Okay, back to Main Street reporting. It turns out that strange does happen in Hollyhill. But sometimes you’re so used to that strange you don’t pay it much attention. That’s how Ben Wilson is. Definitely strange. Or maybe it would be nicer to say different. Dad says Mr. Wilson marches to a different drummer than the ordinary Hollyhiller. But most of us average Hollyhillers are so used to seeing Ben that we just think of him as – well, as Ben.

But I’ve been trying to do what Wes said and be on the lookout for strange. So when I spotted Ben walking up the street barefoot in the snow, it hit me as to how that might be a little strange. I don’t know how old he is. He’s not much of a talker at least to kids like me. They say he has a way with horses. And Dad says he went off and had an important job once. I guess he didn’t like it because he came home to Holly County and put on his bib overalls and took off his shoes. I’ve seen him wear rubber boots in the summertime, but never in the snow or cold. His feet bleed sometimes and you can hear him grumbling at them when that happens. “Bleed, darn you, bleed.” Well, he doesn’t say darn, but Dad would take my pen and notebook away if I wrote what he really said. 

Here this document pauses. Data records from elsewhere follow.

DFT results

| Formula | Case | Method | Remark | Result |
|---|---|---|---|---|
| W (110), bare | reaction HfCp(NMe2)3 → C11H22HfN3* + H* (by C-H scission; HfCp(NMe2)3 = (cyclopentadienyl)tris(dimethylamido)hafnium) at a full inhibitor layer of isopropanol (bound by iPrOH → C3H7O* + ½ H2; 4.0 per nm²), less one molecule per cell,, 1.48 nm² supercell, gas pressure 10 Pa | transition-state theory on r2SCAN+rVV10 | not checked against measurements; a structure isn't fully relaxed; an unconfirmed saddle; with estimated vibrations | log10(k_−1/s⁻¹) for the reverse step at 250 °C 6.8 |
| Si(100)-(2×1):H with one H bonded to each Si of every dimer | band of the umbrella of CH3 bonded to N (one mode per cell) at the reacting site after the step Si-H* + Hf(NEtMe)4 → Si-NEtMe* + HfH(NEtMe)3, 1.2 nm² supercell | rev-vdW-DF2 | the product may have lower forms | harmonic frequency 1402 cm^-1 |
| 4-layer stack of InSe in AbbA BccB CbbC BccB stacking | site letters run upward through the stack, cations lowercase and anions uppercase | rev-vdW-DF2 | not checked against measurements | vertical distance between the adjacent surface atomic planes of layers 1 and 2, counted from the bottom 3.007 angstrom; vertical distance between the adjacent surface atomic planes of layers 2 and 3, counted from the bottom 3.073 angstrom; vertical distance between the adjacent surface atomic planes of layers 3 and 4, counted from the bottom 3.078 angstrom |
| CH3CH2CH2* ⟶ CH3CH2CH* + H* at the Si-terminated (011) facet of PtSi (lattice constants b < a < c) | - | harmonic transition-state theory on r2SCAN+rVV10//rev-vdW-DF2 | the same calculation in rev-vdW-DF2 missed its lab check on barriers; the barrier may be too low, as DFT didn't follow the whole path | base-10 logarithm of the forward reaction rate constant in s⁻¹ at 200 °C -5.5; base-10 logarithm of the forward reaction rate constant in s⁻¹ at 300 °C -2.4; base-10 logarithm of the forward reaction rate constant in s⁻¹ at 400 °C -0.1; common logarithm of the rate constant of the back reaction in s⁻¹ per site, at 300 °C and unit coverages 3.3 |
| corundum (alumina) | complex formed by a germanium-for-aluminum substitution and a vacancy on the oxygen sublattice, charge -2, spin 1/2, about C1 symmetry, nucleus: O with 3 Al at 1.77 to 1.85 Å, 2.41 Å from the atom with the most spin | r2SCAN on HSE06 geometries | in a test radical the isotropic part was over 25% off the all-electron value | isotropic ¹⁷O hyperfine constant A_iso -93.6 MHz; anisotropic part b of the ¹⁷O hyperfine interaction (A∥ = a_iso + 2b) -14.2 MHz |
| F loss from SiF(OH)2⁺ to give Si(OH)2⁺ in the gas phase | - | ωB97M-V//ωB97X-D3(BJ) | not checked against measurements | D(0 K) 6.17 eV |
| methylated a-SiO2 slab modeling SiOCH, bearing 2.8 Si-CH3 groups and 1.4 OH groups per nm² | reaction O-H* + GeCl4 → O-GeCl3* + HCl, 1.45 nm² surface unit cell | optB88-vdW//r2SCAN+rVV10 | r2SCAN+rVV10 missed its lab check on barriers; one patch of a glass that a learned potential made; the slab may have a lower form | activation energy from the adsorbed state 1.08 eV; transition-state level, with the zero of energy at the separated reactants 0.46 eV |
| fluorine incorporated in place of oxygen in an amorphous InGaZnO4 network quenched at 270 kelvin per picosecond | O site with d(O–Ga) = 1.82 Å and d(O–In) = 2.14, 2.32 Å in the defect-free cell, εF at CBM, μ = ½E(F2) and ½E(O2) | r²SCAN | a learned potential made the glass; not checked against measurements; one site in one model; in a larger cell the conduction band may take its electrons | formation energy at charge -1 0.78 eV |
| gaseous MoCpCl(CO) | name: carbonylchloro(cyclopentadienyl)molybdenum | B2GP-PLYP-D3(BJ)//ωB97X-D3(BJ) | the singlet is spin-contaminated, so the true gap is probably about twice this | singlet–triplet electronic energy gap (ES − ET) 0.18 eV |
| β-Si3N4(0001) slab terminated by 6.0 NH2 and 6.0 NH per square nanometer of surface | Mo atom (in C10H24MoN3; bonded to 3 N, and to N of the surface) of the adsorbed product of the step N-H* + Mo(NtBu)2(NMe2)2 → N-Mo(NtBu)2(NMe2)* + HNMe2, at a coverage of 0.67/nm² | PBEsol ΔSCF on r2SCAN+rVV10 geometries | not checked against measurements; the product may have lower forms; less sure for a transition metal in a compound | core-level Mo 3d5/2 binding-energy shift (relative to Mo bonded to 4 N in gaseous Mo(NtBu)2(NMe2)2) -0.77 eV |
| HCl adsorbed on Ir(111) precovered with 5.8 I per nm² | 1.03 nm² cell | RPBE//rev-vdW-DF2 | the same calculation in rev-vdW-DF2 missed its lab check on clean surfaces | adsorption energy, with more negative values meaning stronger binding 0.05 eV |
| H/Ru(0001) (1 ML, fcc hollow) | O atom (bonded to 3 Ru of the surface; accepting an H bond from O) of reacted O3 (split into H2O2 (with H2 from the slab, on Ru) and O (on Ru)), at a coverage of 0.99/nm² | RPBE ΔSCF on r2SCAN+rVV10 geometries | other products may be lower | BE(O 1s) relative to the Fermi edge with single-line experimental calibration 529.94 eV |
| atomic Cl adsorbed on Si-terminated C54-TiSi2(111) precovered with 10.3 Cl per nm² | 1.36 nm² surface supercell | rev-vdW-DF2 | this method missed its lab check on clean surfaces; the surface itself rearranges; the layer rearranges into a lower form than its reference; the layer has a lower arrangement that the search missed; may include a further rebuilding of the surface | adsorption energy, with more negative values meaning stronger binding -2.91 eV; ΔE_ads relative to the clean surface (positive = weaker adsorption) 0.39 eV |
| the gas-phase ion-pair formation e⁻ + NiH(acac) → Ni(acac)⁺ + H⁻ + e⁻ | acac: acetylacetonato | r2SCAN-D4//ωB97X-D3(BJ) | not checked against measurements | thermodynamic threshold energy at 0 K 8.95 eV |
| fluorinated β-Ga2O3(010) with 11.6 F/nm² | reaction Ga* + 3 F* + 3 iPrOH(g) → Ga vacancy + Ga(OiPr)3(g) + 3 HF(g) at a top Ga atom (originally bonded to 3 F and 2 O), surface unit cell of 1.37 nm² | HSE06-D3(BJ)//r2SCAN+rVV10 | r2SCAN+rVV10 missed its lab check on which materials etch; the surface is metastable, as it has a lower form | energy change of the overall reaction per etched atom 4.99 eV |
| In-Ga-Zn oxide (amorphous, 3:2:1 metal atomic ratio) | In atom (bonded to 6 O; 2.69 Å from the defect) at interstitial H (charge +1; as a hydroxyl; nearest metals In at 2.5 Å, In at 2.7 Å, In at 2.7 Å, In at 2.9 Å and Ga at 2.9 Å) | LAK on r2SCAN geometries | such values missed their lab check, which had only other elements; a learned potential made the glass | C_Q (e²qQ/h) of ¹¹⁵In -131 MHz |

Old Ben carries a walking stick almost as tall as he is and lets his beard and hair grow however they want to. He walks everywhere and takes off to Louisville every year when it’s State Fair time. He’s made some friends down there among the newspaper folks. Guess you have to get away from home for people to properly appreciate your oddness. Around Hollyhill, we just say there’s goes Ben and think he ought to put on boots and a coat when it’s snowy and cold like today. 


When I showed this to Wes, he laughed and said he didn’t know what planet Mr. Wilson might be from, but that it’s one he wouldn’t mind visiting. But he doesn’t plan to go barefoot in the snow to get there.


So I guess I’ve found something strange for my Hollyhill Book of the Strange afer all. If I get started on the people here in Hollyhill, then I might have to write two books of the strange.